Identifying multiple capital letters in a row in a larger string

Database
New Member

Identifying multiple capital letters in a row in a larger string

Any help would be much appreciated on figuring out how to identify Acronyms within a text field that has mixed upper and lower case letters.
For example, we might have "we used the BBQ sauce on the Chicken" I need my query to select "BBQ" and nothing else in the cell.

Additionally, There could be multiple capitalized string per row and The output should include the uppercase string.

It's a fairly small dataset, so even an imperfect list would be a huge improvement of current process.
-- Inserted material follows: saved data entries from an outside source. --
Ga 3.181 5.14 0.86
Ga 6.356 5.14 0.859
Ga 9.544 5.13 0.858
N 3.178 8.358 0.87
N 6.361 8.358 0.87
N 9.546 8.357 0.871
Ga 3.183 10.308 0.852
Ga 6.354 10.308 0.851
Ga 9.545 10.307 0.854
Ga 1.617 2.534 1.711
Ga 7.91 2.534 1.698
N 1.587 0.583 1.786
N 4.769 0.582 1.788
N 7.95 0.582 1.784
Ga 4.765 2.533 1.778
N 1.582 5.758 1.795
N 4.769 5.769 1.794
N 7.955 5.759 1.792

Any ideas are much appreciated!!
1 REPLY
Junior Contributor

Re: Identifying multiple capital letters in a row in a larger string

Copied from the Stackoverflow answer:

 

Defining acronyms as all uppercase words with 2 to 5 characters with a '\b[A-Z]{2,5}\b' regex:

WITH cte AS
( -- using @Andrew's Volatile Table 
SELECT * 
FROM vt
-- only rows containing acronyms
WHERE RegExp_Similar(col1, '.*\b[A-Z]{2,5}\b.*') = 1 
)
SELECT
outkey,
tokenNum,
CAST(RegExp_Substr(Token, '[A-Z]*') AS VARCHAR(5)) AS acronym -- 1st uppercase word 
--,token
FROM TABLE
( RegExp_Split_To_Table
( cte.id,
cte.col1,
-- split before an acronym, might include additional characters after
-- [^A-Z]*? = any number of non uppercase letters (removed)
-- (?= ) = negative lookahead, i.e. check, but don't remove
'[^A-Z]*?(?=\b[A-Z]{2,5}\b)',
'' -- defaults to case sensitive
) RETURNS
( outKey INT,
TokenNum INT,
Token VARCHAR(30000) -- adjust to match the size of your input column 
)
) AS t
WHERE acronym <> ''